[CollEc] Website fail

Thomas Krichel krichel at openlib.org
Sun Sep 15 14:39:26 UTC 2024


  Christian Düben writes

> For performance reasons, threads write to their own files.

  I am not sure what threads are and why we need them here.  All I
  need is to have the paths from one author to all others in a
  file. These can all be run in parallel. In your run, you seem to try
  to do all authors at the same time. This poses a great strain on the
  machine.  I suggest to calculate one author at a time, using
  parallel proccessig in a database on when author data has been
  changed.
  
> This way, I can use parallelism without locks. If you prefer all
> paths, distances, and closeness centrality values to respectively be
> in single files instead of thread-specific files, I can change
> that. However, that probably slows down the program's execution.

  This massive parallel way of handling the job makes no sense to
  me.

> All shortest paths within an author pair are not necessarily stored
> consecutively. A paths file might contain the first shortest path
> from author 1 to author 2, followed by the first shortest path from
> author 1 to author 4, followed by the second shortest path from
> author 1 to author 2. I can order them, if needed - again at a
> performance penalty.

  This makes no sense to me. This is not how I built the old
  CollEc. I ran a system that took nodes and updated them. Then
  I could run updates around the clock, and I can ran as many
  processess as I have machine capacity for. That is a
  completely different approach than what you try, which is
  to make a complete calculation every now and then.

  Now the machine is so slow that I can hardly use it. 

  It would be better to solve the task at hand, which is
  to create a fast program to do binary paths for an
  individual author. I can then take this up and try
  to rescuciate the old site.

Task requirements:
In the email about the CollEc website, what reason is given for threads writing to their own files?

Supplied records:

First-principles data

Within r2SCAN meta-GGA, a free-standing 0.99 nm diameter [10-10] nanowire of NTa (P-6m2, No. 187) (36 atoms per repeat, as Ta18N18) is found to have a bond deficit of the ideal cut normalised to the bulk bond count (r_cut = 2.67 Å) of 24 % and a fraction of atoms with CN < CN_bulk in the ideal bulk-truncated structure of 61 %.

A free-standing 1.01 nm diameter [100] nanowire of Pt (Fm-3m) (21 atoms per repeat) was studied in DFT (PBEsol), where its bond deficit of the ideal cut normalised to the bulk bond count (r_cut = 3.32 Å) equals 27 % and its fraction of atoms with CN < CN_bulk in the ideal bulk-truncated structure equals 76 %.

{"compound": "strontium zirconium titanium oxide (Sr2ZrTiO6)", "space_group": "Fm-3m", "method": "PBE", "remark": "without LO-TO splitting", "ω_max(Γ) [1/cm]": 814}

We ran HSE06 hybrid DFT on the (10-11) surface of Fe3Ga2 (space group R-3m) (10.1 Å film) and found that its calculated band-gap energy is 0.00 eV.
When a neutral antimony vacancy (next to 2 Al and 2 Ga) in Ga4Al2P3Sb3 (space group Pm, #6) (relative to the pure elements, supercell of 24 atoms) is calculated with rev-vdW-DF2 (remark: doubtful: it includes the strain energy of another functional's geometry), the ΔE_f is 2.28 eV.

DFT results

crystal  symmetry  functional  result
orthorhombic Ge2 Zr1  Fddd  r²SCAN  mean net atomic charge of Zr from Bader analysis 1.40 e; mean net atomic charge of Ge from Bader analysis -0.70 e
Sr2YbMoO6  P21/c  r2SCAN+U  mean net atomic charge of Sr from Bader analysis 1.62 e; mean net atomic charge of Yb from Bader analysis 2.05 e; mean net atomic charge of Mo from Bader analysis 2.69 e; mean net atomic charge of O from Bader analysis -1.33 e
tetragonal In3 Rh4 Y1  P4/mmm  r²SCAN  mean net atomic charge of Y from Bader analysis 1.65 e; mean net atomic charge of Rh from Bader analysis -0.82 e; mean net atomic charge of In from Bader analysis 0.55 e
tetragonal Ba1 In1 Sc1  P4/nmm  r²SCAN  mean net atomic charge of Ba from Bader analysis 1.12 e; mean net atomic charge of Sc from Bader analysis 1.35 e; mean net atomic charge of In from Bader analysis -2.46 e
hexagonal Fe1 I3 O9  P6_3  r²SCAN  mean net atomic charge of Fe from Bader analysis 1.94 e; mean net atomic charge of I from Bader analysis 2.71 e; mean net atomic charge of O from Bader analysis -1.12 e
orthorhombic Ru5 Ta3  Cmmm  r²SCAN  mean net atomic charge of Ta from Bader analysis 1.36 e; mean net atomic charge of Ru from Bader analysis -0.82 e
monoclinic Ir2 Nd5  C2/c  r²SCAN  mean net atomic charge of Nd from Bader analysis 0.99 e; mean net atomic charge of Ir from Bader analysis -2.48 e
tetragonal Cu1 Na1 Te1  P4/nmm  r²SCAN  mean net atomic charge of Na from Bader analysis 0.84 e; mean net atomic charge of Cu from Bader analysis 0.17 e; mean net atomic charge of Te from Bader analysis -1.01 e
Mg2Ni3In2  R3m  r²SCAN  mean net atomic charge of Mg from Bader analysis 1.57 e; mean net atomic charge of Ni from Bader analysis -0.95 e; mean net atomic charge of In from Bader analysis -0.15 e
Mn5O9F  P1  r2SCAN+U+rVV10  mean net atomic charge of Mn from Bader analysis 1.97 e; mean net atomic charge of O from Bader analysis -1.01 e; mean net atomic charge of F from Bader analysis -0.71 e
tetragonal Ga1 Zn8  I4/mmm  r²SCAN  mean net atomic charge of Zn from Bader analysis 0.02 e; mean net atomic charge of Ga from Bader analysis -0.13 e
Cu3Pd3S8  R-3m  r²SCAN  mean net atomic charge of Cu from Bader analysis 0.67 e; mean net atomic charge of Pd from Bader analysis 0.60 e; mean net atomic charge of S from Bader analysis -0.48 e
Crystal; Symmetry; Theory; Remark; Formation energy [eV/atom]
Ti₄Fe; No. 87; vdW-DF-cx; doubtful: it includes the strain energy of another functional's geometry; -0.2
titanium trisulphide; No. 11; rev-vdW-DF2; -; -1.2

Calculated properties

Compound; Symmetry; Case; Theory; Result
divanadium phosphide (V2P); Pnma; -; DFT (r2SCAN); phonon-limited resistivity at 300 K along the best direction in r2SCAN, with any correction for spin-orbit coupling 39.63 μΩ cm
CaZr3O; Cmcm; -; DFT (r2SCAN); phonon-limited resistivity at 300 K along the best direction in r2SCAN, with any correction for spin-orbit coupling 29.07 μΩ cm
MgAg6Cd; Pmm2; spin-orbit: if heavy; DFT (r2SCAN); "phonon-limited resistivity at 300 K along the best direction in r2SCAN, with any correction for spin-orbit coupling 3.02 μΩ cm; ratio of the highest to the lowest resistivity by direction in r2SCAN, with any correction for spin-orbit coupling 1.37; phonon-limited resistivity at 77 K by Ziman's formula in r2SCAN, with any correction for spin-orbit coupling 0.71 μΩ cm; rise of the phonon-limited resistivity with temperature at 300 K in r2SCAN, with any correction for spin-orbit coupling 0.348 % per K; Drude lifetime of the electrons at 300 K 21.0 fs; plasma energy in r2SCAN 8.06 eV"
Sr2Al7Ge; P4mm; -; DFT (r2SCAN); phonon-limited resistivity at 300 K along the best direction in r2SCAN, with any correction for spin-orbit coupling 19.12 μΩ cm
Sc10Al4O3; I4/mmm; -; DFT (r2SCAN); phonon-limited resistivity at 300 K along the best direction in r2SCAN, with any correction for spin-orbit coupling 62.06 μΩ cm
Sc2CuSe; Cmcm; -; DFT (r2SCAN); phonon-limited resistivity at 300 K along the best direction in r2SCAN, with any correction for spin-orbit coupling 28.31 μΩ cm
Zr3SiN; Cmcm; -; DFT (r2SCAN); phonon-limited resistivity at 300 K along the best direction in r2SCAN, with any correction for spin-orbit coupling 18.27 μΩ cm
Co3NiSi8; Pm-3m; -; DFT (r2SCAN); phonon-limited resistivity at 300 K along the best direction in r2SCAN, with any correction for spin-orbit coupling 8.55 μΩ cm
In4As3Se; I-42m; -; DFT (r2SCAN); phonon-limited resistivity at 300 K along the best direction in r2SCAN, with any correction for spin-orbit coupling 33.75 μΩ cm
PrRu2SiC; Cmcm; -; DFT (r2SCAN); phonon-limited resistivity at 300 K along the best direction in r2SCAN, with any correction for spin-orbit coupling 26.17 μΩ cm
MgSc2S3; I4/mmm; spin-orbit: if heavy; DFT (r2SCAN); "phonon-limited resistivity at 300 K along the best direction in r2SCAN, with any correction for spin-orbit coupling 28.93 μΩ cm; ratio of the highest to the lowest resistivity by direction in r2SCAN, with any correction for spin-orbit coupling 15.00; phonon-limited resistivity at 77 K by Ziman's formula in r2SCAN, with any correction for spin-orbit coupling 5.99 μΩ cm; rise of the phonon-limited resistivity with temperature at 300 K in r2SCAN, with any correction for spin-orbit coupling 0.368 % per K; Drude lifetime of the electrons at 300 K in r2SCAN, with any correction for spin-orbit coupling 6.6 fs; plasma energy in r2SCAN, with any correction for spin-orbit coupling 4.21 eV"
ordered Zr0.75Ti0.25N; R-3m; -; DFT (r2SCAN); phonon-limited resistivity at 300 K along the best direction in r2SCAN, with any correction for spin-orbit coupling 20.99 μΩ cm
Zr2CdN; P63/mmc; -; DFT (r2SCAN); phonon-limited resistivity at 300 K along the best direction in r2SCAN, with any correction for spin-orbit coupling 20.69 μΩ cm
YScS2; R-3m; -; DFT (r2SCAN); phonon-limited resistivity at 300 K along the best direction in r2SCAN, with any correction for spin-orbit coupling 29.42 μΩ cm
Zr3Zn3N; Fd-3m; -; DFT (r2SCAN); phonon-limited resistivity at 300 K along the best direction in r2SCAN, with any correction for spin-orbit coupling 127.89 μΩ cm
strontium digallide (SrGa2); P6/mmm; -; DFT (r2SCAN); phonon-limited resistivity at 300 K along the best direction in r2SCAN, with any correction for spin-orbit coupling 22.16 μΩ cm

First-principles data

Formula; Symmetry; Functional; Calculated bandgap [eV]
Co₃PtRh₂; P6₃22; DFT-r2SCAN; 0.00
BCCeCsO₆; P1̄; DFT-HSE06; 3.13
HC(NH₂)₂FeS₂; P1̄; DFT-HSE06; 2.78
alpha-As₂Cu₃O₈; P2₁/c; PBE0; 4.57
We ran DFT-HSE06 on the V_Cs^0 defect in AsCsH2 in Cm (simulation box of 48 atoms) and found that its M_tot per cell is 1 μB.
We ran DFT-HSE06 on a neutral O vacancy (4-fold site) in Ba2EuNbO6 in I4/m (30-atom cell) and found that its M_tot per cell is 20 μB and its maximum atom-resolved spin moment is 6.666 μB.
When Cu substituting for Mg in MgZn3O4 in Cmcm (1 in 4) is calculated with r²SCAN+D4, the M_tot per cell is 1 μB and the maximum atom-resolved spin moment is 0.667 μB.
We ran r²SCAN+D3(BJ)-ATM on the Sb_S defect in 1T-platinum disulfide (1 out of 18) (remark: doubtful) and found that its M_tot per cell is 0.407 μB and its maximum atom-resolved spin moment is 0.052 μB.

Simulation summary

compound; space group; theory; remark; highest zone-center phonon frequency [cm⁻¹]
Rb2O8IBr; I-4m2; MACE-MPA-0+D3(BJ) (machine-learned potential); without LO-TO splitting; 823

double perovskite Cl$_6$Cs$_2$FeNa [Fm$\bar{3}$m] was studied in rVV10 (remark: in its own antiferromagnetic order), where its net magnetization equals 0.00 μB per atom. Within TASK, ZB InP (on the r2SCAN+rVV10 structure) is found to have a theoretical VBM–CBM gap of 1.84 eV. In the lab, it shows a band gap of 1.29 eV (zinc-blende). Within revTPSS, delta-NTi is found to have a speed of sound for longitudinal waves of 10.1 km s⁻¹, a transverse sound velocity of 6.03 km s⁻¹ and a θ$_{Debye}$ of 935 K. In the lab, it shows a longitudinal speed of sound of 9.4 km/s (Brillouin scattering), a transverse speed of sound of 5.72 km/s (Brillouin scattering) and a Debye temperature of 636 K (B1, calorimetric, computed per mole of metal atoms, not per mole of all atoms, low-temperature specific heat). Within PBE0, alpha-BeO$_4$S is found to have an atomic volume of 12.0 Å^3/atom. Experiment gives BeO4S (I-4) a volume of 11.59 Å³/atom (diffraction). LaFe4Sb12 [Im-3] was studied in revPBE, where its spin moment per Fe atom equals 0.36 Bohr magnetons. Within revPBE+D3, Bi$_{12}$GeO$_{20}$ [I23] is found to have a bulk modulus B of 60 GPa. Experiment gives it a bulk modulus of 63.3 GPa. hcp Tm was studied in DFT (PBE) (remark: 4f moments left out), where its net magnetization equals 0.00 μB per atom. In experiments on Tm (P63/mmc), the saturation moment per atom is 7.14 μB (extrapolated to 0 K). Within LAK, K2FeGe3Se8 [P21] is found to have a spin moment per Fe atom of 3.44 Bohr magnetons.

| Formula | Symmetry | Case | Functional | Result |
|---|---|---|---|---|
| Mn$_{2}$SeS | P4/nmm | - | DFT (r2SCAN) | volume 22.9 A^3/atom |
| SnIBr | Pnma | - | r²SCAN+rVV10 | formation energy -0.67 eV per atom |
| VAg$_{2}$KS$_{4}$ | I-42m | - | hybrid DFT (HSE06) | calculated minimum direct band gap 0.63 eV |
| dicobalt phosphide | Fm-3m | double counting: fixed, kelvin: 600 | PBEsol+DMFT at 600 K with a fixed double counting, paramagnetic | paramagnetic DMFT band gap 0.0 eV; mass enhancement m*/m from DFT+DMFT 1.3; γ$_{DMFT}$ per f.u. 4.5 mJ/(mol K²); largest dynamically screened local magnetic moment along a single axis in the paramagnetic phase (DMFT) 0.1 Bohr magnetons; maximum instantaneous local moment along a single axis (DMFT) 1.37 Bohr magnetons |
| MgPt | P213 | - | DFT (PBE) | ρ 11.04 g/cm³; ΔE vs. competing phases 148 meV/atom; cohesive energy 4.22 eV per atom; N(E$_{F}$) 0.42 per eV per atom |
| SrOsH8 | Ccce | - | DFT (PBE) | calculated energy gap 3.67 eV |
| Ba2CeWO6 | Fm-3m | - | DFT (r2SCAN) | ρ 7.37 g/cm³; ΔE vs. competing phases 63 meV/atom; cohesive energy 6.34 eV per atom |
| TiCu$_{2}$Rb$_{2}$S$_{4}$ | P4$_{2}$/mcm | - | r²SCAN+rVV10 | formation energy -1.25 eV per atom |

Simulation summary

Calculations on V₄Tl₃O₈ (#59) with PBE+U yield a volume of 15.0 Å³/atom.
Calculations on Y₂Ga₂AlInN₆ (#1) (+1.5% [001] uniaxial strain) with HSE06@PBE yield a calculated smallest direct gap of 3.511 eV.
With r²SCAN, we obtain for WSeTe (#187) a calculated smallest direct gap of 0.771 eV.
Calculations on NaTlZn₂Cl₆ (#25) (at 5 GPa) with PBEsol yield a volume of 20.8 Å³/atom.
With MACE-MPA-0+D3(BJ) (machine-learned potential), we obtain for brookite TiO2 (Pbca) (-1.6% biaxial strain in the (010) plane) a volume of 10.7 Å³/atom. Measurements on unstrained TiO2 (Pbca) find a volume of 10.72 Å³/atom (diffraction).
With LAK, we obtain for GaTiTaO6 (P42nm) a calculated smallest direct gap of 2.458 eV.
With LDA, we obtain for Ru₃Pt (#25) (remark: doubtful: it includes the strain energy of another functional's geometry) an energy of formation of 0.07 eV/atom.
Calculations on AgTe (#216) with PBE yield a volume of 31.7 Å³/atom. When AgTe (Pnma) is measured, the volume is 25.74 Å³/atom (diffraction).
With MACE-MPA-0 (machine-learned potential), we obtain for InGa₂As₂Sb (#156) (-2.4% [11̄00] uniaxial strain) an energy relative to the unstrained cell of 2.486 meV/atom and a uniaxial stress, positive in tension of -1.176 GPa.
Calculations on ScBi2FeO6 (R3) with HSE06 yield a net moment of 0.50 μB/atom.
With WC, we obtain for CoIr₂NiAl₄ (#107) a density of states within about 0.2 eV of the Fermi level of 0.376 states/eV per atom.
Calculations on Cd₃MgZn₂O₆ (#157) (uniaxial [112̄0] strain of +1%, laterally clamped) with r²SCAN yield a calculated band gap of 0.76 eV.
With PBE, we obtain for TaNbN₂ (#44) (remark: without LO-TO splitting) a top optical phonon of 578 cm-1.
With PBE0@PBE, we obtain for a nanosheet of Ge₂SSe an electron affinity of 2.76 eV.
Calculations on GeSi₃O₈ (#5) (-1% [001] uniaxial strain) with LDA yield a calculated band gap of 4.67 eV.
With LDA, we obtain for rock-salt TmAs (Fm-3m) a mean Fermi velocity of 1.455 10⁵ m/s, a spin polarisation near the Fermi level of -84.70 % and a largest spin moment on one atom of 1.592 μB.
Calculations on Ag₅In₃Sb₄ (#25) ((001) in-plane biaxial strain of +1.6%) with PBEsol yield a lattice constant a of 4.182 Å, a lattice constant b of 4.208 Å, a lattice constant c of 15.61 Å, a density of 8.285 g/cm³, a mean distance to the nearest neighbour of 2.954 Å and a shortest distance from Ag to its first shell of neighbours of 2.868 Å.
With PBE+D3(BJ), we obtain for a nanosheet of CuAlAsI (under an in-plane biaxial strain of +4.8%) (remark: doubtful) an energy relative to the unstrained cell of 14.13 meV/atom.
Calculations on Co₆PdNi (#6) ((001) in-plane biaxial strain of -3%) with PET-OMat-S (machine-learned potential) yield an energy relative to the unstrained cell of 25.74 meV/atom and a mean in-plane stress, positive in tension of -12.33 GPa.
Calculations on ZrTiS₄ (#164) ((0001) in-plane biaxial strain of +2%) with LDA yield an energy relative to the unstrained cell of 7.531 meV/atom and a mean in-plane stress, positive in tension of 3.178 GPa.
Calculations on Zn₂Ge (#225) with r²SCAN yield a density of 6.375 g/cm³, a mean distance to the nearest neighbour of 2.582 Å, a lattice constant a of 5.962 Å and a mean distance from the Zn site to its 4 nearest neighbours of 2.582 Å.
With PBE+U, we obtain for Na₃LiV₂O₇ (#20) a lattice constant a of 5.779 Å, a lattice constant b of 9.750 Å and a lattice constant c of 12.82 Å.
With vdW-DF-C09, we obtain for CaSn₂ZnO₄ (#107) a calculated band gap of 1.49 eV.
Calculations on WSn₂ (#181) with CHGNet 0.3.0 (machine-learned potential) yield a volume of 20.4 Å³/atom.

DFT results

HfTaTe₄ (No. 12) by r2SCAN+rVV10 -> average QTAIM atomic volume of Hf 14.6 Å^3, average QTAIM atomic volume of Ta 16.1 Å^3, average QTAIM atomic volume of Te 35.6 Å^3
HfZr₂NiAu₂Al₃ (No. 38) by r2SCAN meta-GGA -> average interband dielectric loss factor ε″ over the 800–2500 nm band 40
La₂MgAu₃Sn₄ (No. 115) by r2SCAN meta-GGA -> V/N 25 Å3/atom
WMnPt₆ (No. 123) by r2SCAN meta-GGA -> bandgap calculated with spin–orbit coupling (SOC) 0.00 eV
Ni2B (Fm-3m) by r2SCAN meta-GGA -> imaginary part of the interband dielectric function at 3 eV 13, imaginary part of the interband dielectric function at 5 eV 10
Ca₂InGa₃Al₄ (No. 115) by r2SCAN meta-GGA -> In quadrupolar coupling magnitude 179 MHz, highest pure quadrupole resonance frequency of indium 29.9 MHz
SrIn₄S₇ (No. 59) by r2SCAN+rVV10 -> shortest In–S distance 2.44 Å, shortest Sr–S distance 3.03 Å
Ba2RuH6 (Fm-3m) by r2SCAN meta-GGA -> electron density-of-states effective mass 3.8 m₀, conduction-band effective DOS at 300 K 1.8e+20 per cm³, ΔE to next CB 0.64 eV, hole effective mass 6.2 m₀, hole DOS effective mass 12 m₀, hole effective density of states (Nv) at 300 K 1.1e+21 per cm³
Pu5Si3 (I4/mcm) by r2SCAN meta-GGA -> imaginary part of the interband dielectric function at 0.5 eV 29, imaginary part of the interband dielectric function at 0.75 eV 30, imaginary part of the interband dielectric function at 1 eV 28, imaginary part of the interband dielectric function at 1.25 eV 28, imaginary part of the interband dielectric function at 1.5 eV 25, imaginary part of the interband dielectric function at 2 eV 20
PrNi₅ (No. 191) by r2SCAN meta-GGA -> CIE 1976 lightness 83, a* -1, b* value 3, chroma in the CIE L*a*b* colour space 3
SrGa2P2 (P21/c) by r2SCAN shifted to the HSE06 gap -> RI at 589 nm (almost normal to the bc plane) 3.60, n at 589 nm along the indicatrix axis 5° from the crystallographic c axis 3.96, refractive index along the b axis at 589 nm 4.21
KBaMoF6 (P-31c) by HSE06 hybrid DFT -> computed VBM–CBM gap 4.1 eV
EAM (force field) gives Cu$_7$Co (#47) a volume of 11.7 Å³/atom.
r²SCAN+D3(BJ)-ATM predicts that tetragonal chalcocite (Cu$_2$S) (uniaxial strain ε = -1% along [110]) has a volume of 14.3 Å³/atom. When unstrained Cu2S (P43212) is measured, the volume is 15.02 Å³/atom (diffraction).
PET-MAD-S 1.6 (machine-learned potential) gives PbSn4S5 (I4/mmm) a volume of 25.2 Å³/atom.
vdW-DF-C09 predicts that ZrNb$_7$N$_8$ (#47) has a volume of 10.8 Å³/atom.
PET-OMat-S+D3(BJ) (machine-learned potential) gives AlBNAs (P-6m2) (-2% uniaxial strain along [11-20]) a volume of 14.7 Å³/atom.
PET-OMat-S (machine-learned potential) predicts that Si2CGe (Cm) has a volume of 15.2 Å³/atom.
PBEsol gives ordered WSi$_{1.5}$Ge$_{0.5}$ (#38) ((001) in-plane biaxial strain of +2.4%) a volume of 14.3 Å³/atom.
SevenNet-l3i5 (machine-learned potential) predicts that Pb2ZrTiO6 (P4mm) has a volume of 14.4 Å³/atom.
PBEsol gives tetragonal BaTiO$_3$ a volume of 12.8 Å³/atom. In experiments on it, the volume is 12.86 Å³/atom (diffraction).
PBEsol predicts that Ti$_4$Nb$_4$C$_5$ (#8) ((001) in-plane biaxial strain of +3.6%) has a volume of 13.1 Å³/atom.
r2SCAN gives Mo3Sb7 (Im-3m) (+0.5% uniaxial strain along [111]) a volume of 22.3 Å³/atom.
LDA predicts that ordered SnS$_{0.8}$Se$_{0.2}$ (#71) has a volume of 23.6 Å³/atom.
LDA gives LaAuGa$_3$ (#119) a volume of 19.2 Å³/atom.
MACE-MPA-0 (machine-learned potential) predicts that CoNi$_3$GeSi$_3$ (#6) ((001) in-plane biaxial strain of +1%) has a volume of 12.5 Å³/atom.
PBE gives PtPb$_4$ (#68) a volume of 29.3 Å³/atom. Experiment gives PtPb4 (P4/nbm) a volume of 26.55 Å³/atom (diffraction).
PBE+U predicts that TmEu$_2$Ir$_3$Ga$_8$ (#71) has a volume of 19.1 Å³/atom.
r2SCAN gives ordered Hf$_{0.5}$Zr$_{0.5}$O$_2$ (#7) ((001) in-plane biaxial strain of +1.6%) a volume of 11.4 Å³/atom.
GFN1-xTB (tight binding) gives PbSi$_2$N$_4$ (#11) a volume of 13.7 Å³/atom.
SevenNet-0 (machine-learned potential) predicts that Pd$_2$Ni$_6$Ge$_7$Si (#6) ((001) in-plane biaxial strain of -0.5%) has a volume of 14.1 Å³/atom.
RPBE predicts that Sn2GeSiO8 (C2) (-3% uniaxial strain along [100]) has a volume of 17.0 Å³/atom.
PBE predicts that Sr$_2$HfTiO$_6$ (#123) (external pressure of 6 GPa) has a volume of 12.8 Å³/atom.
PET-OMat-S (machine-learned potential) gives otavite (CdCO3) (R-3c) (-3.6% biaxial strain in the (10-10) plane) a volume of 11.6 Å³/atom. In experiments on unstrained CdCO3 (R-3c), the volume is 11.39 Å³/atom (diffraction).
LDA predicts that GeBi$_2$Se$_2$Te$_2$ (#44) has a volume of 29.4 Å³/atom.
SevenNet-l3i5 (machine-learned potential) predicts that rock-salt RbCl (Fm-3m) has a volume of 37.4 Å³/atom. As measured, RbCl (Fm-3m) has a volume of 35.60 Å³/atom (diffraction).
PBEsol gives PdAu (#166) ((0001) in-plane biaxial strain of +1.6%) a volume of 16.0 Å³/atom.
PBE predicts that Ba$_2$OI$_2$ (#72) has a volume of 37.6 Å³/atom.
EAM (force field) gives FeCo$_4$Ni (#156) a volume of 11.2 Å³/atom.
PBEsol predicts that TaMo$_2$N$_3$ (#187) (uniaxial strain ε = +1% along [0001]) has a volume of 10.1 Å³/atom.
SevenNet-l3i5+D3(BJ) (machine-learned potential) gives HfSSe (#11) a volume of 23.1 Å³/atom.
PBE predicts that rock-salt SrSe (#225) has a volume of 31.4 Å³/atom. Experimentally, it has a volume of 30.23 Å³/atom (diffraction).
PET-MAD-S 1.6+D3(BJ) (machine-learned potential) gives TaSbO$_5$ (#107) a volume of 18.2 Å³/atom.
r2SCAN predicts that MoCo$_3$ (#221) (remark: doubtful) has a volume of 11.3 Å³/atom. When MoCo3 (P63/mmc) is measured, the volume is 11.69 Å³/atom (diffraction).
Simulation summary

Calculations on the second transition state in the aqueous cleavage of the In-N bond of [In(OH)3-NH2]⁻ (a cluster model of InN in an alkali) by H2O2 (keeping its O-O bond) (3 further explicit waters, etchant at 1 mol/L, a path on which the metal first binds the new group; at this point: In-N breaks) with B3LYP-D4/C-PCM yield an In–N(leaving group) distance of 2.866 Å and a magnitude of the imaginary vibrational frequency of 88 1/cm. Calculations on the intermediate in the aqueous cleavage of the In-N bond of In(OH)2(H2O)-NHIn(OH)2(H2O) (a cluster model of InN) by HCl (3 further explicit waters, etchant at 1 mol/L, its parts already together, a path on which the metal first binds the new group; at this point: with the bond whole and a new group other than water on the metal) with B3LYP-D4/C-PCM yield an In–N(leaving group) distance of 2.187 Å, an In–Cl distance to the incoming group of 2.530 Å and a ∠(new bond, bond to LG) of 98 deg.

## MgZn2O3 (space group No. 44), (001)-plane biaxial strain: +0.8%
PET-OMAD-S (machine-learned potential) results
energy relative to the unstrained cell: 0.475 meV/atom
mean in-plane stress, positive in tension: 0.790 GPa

Expected answer:
Performance reasons.